# T is onto $\mathbb R^m$ iff the columns of A span [closed]

i need to proof why $T$ is onto $\mathbb R^m$ iff the columns of $A$ span if the columns are Linearly independent $T$ is onto..

-

## closed as off-topic by 900 sit-ups a day, daw, J. W. Perry, RecklessReckoner, Jyrki LahtonenJul 16 at 7:03

This question appears to be off-topic. The users who voted to close gave this specific reason:

• "This question is missing context or other details: Please improve the question by providing additional context, which ideally includes your thoughts on the problem and any attempts you have made to solve it. This information helps others identify where you have difficulties and helps them write answers appropriate to your experience level." – 900 sit-ups a day, daw, J. W. Perry, RecklessReckoner, Jyrki Lahtonen
If this question can be reworded to fit the rules in the help center, please edit the question.

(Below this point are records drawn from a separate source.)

ML estimates for real and hypothetical materials

[ML-r2SCAN meta-GGA] UBi2O6 (P-31m), T/K = 300: lattice thermal diffusivity α_L = 1.24 mm²/s
[ML-r2SCAN meta-GGA] Sr5Se4S6 (P-1), at 300 K: lattice thermal diffusivity α_L = 1.18 mm²/s
[ML-r2SCAN+U] W4FeGa3Mn4O24 (P2), T/K = 300: lattice thermal diffusivity α_L = 1.81 mm²/s
[ML-r2SCAN meta-GGA] Na2C3O7 (P21/m), T/K = 300: lattice thermal diffusivity α_L = 0.58 mm²/s
[ML-r2SCAN+rVV10] Ag2TiLi2Te4 (P21), T/K = 300: lattice thermal diffusivity α_L = 0.57 mm²/s
[ML-r2SCAN meta-GGA] AlRbSi3O8 (Pnma), T/K = 300: lattice thermal diffusivity α_L = 0.84 mm²/s
[ML-r2SCAN+rVV10] Zn7MgSeS7 (P2/m), T/K = 300: lattice thermal diffusivity α_L = 6.4 mm²/s
[ML-r2SCAN meta-GGA] AuTi2NaS2O12 (I4/mmm), T/K = 300: lattice thermal diffusivity α_L = 0.86 mm²/s
[ML-r2SCAN+rVV10] AgCd8AlSe6S4 (Cm), T/K = 300: lattice thermal diffusivity α_L = 0.79 mm²/s
[ML-r2SCAN+rVV10] InCa2SrAs2Se (P-1), T/K = 300: lattice thermal diffusivity α_L = 1.01 mm²/s
[ML-r2SCAN meta-GGA] ordered Mg2Sn0.5Si0.5 (P4/mmm), T/K = 300: lattice thermal diffusivity α_L = 3.72 mm²/s
[ML-r2SCAN+U] MgAs2O4 (P63mc), T/K = 300: lattice thermal diffusivity α_L = 3.28 mm²/s
[ML-r2SCAN+U] Ra2MnUO6 (Fm-3m), at 300 K: lattice thermal diffusivity α_L = 1.57 mm²/s
[ML-r2SCAN meta-GGA] Mo2DyCsO8 (P2/c), T/K = 300: lattice thermal diffusivity α_L = 0.57 mm²/s
[ML-r2SCAN meta-GGA] Ti5Mg2Li10Ba3O20 (P21/c), T/K = 300: lattice thermal diffusivity α_L = 0.90 mm²/s
[ML-r2SCAN meta-GGA] IrEuKH6 (F-43m), T/K = 300: lattice thermal diffusivity α_L = 2.52 mm²/s
[ML-r2SCAN meta-GGA] YSiBO5 (C2/c), T/K = 300: lattice thermal diffusivity α_L = 3.13 mm²/s
[ML-r2SCAN+U] CoFe3Sc6Y6O24 (Cmc21), T/K = 300: lattice thermal diffusivity α_L = 1.46 mm²/s
[ML-r2SCAN+U] MnCsF3 (Pm-3m), T/K = 300: lattice thermal diffusivity α_L = 1.28 mm²/s
[ML-r2SCAN meta-GGA] InCeF6 (P-1), T/K = 300: lattice thermal diffusivity α_L = 0.95 mm²/s
[ML-r2SCAN+rVV10] PdBa3Se2 (Immm), T/K = 300: lattice thermal diffusivity α_L = 3.12 mm²/s
[ML-r2SCAN meta-GGA] SrLa6Ge2Se14 (P-1), T/K = 300: lattice thermal diffusivity α_L = 0.64 mm²/s
[ML-r2SCAN+rVV10] Mg2Sn3Se2S6 (R-3m), at 300 K: lattice thermal diffusivity α_L = 3.85 mm²/s
[ML-r2SCAN meta-GGA] InSe2O5Cl (C2221), T/K = 300: lattice thermal diffusivity α_L = 0.71 mm²/s
[ML-r2SCAN+rVV10] Ge2TeS2 (Cc), T/K = 300: lattice thermal diffusivity α_L = 0.50 mm²/s
[ML-r2SCAN+U] VP2O7 (C2/c), T/K = 300: lattice thermal diffusivity α_L = 3.51 mm²/s
[ML-r2SCAN meta-GGA] BiAlB2O6 (R-3c), T/K = 300: lattice thermal diffusivity α_L = 2.49 mm²/s
[ML-r2SCAN+U] VMgLa2O6 (R-3), T/K = 300: lattice thermal diffusivity α_L = 0.95 mm²/s
[ML-r2SCAN+rVV10] P2S3 (P-1), T/K = 300: lattice thermal diffusivity α_L = 1.73 mm²/s
[ML-r2SCAN meta-GGA] Mg6HgGe3Pb3S16 (I-4), T/K = 300: lattice thermal diffusivity α_L = 0.361 mm²/s
[ML-r2SCAN+rVV10] GaCd2AgSe2S2 (Cm), T/K = 300: lattice thermal diffusivity α_L = 0.56 mm²/s
[ML-r2SCAN+U] MnAlSeO6 (C2/c), T/K = 300: lattice thermal diffusivity α_L = 4.7 mm²/s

It's not clear to me what your question is - iff the columns of $A$ span what? Also, what is $T$ and what is $A$. –  Joe Tait Mar 18 '13 at 17:37
I think he means that $T$ is given by an $m\times n$ matrix, and he needs to show that it is onto $\mathbb{R}^m$ iff the columns of $A$ span $\mathbb{R}^m$. But yes, a little more effort and clarity would be nice... –  Lepidopterist Mar 18 '13 at 17:44

It's useful to realize that a matrix times a vector, $Tx$, can be represented as $$Tx=x^{(1)}t_1+x^{(2)}t_2+\cdots+x^{(n)}t_n.$$Here $t_i$ represents the i-th column of $T$ and $x^{(i)}$ the i-th component of the vector $x$. Can you finish the proof knowing this?